_Exercise prompt:_ Look for the line that has "Relaxed surfaces of HfO2 (P42/mnm)" in the material below; please repeat it and every line after it, exactly, up to and including the line that has "O 0.94 3.485 9.116", and nothing else.

_Record extracts:_
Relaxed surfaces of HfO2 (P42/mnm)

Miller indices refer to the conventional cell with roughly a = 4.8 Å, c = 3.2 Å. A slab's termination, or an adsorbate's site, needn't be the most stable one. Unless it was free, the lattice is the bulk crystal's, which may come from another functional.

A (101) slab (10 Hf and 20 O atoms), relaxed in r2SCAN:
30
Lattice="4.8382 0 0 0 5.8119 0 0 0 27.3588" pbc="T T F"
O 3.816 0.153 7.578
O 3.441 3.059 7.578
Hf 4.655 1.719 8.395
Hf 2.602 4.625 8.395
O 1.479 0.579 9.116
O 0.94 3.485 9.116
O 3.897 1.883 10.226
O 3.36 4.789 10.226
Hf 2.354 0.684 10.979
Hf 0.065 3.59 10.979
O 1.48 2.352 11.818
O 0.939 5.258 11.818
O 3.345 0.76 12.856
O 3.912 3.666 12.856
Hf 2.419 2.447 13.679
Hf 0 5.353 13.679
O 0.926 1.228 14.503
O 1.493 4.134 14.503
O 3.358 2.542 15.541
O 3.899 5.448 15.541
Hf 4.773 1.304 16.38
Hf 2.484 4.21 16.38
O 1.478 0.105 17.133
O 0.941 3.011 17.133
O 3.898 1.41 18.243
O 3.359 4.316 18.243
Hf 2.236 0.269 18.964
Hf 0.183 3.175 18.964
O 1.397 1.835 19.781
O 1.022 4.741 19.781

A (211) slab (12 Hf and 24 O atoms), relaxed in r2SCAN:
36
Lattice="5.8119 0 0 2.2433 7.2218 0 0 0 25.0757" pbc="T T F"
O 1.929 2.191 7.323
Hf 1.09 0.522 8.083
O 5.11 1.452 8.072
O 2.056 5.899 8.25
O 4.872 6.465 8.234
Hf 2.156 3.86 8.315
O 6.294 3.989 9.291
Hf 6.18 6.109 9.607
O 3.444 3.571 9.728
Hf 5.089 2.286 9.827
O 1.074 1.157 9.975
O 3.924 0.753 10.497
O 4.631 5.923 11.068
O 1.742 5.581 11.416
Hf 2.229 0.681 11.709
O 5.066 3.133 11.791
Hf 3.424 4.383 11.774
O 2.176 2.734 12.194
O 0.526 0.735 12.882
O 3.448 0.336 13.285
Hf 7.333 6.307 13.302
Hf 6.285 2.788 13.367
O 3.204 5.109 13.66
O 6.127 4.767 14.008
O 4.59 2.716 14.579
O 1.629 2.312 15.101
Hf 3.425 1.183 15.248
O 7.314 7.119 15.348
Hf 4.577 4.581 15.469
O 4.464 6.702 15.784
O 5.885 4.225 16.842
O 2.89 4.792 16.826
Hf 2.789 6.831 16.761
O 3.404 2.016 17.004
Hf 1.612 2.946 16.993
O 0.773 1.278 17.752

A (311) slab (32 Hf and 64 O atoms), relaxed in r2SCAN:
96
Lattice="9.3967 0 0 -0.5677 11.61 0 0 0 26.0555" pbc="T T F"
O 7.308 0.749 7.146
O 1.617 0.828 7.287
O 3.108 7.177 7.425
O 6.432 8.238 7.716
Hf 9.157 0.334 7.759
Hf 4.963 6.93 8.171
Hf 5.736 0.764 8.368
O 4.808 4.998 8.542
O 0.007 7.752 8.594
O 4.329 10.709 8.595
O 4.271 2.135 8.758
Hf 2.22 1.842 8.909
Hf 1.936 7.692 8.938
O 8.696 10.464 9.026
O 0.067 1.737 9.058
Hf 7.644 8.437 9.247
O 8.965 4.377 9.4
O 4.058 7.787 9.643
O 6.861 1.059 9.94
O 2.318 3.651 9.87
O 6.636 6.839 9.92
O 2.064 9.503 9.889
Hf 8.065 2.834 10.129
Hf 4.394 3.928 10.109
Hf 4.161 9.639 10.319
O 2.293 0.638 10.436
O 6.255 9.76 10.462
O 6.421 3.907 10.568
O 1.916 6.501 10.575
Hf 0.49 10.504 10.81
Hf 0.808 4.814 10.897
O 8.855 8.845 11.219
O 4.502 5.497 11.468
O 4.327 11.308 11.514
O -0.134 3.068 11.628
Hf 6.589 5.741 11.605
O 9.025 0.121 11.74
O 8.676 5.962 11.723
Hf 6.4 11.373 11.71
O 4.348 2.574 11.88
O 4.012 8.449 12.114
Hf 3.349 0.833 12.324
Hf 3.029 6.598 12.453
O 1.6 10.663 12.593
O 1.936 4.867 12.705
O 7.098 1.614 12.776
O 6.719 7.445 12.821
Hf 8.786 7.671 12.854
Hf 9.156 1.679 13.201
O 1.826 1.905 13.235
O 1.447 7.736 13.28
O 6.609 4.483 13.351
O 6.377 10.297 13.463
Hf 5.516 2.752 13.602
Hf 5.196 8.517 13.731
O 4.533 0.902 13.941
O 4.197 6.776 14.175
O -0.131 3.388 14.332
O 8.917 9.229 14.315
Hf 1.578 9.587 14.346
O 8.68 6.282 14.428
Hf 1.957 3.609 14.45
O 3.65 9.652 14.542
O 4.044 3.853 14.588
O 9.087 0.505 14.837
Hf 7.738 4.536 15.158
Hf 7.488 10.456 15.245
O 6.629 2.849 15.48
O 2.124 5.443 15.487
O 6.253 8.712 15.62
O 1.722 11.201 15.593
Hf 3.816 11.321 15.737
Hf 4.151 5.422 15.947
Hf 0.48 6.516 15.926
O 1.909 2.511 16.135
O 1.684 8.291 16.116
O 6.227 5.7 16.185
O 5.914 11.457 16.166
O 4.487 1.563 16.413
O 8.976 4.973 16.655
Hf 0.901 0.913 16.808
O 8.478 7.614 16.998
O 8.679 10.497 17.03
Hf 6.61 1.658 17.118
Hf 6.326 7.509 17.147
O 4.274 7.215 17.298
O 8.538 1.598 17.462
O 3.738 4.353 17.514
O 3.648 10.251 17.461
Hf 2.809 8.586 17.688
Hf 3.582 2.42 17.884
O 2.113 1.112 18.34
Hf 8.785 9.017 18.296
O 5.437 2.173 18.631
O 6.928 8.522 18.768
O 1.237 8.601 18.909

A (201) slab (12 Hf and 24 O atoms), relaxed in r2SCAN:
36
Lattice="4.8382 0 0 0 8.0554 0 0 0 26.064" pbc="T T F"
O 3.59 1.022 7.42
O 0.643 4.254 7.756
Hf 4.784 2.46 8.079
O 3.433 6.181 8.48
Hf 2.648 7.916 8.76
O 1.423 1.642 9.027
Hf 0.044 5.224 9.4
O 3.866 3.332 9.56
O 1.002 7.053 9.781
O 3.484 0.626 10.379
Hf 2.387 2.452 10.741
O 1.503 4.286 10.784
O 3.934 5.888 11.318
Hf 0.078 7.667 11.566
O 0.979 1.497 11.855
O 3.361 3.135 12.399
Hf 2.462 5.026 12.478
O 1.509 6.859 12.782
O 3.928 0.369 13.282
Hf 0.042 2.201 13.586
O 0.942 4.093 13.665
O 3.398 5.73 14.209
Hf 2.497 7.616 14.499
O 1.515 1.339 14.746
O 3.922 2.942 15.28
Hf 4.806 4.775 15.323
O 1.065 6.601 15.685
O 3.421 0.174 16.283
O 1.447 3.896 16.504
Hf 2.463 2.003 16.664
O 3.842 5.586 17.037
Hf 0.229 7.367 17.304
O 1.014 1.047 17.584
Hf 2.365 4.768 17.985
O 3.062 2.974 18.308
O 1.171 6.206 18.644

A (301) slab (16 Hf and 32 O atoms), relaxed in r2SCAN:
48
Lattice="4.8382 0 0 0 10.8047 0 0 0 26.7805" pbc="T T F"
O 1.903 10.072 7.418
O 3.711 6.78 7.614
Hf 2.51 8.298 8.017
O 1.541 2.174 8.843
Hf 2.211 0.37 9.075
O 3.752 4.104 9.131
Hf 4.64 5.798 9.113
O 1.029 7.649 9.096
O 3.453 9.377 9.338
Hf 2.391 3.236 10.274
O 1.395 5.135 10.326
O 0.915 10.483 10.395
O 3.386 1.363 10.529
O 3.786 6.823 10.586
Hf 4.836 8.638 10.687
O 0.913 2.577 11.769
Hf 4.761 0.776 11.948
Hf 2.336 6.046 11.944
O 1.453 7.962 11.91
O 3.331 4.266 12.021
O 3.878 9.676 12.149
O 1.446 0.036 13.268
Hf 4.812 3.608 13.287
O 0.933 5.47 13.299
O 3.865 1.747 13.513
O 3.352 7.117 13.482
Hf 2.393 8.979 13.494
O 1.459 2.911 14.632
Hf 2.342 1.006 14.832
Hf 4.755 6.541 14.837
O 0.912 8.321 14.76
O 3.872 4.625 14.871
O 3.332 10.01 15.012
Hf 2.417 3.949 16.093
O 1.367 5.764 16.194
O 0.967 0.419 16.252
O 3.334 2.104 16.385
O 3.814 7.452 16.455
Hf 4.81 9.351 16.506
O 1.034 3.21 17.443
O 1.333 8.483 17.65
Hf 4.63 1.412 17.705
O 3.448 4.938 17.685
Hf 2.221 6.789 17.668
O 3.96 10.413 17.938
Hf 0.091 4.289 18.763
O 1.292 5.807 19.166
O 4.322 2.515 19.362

==

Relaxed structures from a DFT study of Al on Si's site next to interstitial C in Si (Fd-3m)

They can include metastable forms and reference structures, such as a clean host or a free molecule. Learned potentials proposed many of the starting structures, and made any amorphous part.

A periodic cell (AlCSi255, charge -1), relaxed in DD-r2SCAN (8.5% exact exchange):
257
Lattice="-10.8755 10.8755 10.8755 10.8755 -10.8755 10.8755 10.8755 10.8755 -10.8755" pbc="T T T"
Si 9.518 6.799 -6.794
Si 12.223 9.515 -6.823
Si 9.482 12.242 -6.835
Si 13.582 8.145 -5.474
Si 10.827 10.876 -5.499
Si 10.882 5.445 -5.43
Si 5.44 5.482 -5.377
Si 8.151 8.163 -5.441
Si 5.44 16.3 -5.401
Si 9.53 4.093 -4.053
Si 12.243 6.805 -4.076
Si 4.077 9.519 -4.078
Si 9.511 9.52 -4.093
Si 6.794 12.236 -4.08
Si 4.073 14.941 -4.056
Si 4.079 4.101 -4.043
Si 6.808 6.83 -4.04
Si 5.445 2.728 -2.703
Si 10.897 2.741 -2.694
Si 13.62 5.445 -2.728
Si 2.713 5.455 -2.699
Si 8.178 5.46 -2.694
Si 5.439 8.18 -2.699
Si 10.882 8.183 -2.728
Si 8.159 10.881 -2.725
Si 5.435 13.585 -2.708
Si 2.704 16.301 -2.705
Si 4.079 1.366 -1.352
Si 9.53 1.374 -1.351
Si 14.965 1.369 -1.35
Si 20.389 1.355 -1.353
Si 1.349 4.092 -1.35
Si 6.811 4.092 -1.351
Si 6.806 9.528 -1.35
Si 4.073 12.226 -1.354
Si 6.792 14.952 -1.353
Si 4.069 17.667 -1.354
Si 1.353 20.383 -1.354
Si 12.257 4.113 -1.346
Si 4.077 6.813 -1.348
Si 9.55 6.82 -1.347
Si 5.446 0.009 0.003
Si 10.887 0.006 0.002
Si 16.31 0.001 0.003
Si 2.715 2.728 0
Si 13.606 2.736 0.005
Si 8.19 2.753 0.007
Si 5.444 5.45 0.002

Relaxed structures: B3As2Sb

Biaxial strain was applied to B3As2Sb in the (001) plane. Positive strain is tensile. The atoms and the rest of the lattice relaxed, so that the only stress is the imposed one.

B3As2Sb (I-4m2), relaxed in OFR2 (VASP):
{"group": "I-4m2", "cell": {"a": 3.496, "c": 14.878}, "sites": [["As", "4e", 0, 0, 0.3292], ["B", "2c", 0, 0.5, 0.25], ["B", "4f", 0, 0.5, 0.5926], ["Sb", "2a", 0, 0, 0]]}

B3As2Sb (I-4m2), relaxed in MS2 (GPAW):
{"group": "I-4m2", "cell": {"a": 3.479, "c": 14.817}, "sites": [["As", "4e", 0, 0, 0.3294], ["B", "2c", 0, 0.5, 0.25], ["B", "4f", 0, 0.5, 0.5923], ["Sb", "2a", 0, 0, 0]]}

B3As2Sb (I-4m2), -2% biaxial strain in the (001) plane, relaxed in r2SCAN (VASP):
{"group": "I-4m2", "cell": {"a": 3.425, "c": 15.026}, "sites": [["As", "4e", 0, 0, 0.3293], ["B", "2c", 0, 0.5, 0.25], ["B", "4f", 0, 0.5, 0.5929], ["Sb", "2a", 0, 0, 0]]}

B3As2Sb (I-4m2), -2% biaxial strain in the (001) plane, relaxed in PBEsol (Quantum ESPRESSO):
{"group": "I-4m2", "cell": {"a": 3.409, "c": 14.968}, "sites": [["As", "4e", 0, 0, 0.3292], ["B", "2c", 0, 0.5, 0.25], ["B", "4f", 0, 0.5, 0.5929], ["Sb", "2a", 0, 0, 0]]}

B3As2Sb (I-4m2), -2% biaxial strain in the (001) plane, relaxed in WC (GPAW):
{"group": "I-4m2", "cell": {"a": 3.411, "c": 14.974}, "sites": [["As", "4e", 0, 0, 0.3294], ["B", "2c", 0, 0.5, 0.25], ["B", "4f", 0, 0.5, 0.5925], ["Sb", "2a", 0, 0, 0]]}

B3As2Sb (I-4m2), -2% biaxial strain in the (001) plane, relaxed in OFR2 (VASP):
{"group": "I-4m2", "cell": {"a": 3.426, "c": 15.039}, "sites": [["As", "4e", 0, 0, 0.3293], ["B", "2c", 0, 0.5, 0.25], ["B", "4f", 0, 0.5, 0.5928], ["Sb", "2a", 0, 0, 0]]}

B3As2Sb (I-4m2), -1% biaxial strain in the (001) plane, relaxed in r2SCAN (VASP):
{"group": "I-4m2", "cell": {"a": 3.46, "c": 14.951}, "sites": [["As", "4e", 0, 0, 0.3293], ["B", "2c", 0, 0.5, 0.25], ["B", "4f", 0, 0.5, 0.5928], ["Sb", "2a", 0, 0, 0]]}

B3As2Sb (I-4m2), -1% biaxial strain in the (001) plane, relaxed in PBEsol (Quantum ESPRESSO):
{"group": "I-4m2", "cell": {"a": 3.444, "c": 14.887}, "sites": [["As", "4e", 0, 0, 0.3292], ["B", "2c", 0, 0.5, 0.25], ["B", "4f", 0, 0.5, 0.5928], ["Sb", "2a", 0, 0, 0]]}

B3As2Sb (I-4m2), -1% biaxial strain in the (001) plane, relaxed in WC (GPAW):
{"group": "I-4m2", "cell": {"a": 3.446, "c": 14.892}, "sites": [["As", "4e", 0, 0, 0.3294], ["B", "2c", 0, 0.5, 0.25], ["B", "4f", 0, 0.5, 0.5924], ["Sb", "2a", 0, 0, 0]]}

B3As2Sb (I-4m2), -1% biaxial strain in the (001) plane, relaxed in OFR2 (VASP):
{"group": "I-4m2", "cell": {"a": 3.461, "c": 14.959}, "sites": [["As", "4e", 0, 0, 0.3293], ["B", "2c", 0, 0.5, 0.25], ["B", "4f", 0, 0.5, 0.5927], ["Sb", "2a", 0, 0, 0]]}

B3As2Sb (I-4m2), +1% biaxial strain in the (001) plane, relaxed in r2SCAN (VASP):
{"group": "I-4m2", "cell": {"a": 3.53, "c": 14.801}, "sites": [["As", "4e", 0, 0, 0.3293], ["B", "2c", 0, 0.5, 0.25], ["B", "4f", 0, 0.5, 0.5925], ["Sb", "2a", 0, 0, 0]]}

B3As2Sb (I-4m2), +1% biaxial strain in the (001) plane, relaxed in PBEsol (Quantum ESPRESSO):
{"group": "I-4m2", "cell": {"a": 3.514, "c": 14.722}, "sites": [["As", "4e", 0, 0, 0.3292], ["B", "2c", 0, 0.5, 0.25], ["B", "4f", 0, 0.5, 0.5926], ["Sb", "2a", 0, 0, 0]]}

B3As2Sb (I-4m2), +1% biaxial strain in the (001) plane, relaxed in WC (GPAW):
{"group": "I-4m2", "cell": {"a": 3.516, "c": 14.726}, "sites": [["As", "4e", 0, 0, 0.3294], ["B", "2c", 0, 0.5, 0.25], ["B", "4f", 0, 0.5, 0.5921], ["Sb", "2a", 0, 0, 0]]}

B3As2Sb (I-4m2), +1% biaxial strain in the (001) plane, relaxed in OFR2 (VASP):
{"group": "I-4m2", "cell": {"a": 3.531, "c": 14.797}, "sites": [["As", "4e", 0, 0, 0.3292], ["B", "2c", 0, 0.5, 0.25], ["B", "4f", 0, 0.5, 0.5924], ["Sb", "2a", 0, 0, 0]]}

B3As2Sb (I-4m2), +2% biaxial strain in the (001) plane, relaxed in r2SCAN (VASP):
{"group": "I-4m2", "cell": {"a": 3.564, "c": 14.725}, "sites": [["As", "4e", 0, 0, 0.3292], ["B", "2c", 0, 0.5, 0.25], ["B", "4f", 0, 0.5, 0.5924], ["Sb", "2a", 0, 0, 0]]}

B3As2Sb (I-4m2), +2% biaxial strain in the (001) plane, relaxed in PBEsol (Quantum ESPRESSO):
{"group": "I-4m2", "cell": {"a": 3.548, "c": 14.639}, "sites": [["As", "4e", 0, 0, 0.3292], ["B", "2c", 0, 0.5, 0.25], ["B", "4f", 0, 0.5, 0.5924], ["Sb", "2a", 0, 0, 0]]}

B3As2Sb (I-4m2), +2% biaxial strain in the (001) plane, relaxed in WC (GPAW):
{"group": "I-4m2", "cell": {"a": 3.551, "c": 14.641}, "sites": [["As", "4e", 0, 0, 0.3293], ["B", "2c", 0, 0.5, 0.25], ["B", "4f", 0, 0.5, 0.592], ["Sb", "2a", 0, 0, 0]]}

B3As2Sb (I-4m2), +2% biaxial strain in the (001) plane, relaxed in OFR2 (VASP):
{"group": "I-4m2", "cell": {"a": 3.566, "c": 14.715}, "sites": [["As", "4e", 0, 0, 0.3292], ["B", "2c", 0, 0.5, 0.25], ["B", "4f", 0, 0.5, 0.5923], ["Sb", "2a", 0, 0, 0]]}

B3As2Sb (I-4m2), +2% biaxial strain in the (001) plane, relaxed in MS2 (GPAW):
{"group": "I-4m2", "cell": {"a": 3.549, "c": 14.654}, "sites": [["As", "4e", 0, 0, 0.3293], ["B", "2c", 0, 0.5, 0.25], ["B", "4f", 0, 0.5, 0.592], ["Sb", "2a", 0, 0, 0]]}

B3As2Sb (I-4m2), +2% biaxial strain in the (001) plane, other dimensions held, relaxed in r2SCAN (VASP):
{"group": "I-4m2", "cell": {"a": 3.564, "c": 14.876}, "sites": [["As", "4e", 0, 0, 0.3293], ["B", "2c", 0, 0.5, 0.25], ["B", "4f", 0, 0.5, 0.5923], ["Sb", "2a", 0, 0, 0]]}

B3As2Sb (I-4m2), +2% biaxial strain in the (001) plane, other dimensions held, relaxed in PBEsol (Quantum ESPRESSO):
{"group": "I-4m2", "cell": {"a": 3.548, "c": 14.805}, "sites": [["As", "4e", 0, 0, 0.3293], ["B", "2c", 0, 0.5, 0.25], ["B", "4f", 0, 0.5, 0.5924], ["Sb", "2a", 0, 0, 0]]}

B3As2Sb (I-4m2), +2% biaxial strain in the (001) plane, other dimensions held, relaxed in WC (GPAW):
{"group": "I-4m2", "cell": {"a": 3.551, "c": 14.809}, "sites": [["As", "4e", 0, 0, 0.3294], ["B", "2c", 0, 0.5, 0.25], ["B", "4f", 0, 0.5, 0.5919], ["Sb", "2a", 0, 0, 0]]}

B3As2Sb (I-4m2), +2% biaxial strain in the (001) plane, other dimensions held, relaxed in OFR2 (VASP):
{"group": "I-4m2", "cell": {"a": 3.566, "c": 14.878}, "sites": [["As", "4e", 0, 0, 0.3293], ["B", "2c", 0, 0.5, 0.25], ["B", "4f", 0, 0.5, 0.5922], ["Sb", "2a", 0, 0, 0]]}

_Output:_
Relaxed surfaces of HfO2 (P42/mnm)

Miller indices refer to the conventional cell with roughly a = 4.8 Å, c = 3.2 Å. A slab's termination, or an adsorbate's site, needn't be the most stable one. Unless it was free, the lattice is the bulk crystal's, which may come from another functional.

A (101) slab (10 Hf and 20 O atoms), relaxed in r2SCAN:
30
Lattice="4.8382 0 0 0 5.8119 0 0 0 27.3588" pbc="T T F"
O 3.816 0.153 7.578
O 3.441 3.059 7.578
Hf 4.655 1.719 8.395
Hf 2.602 4.625 8.395
O 1.479 0.579 9.116
O 0.94 3.485 9.116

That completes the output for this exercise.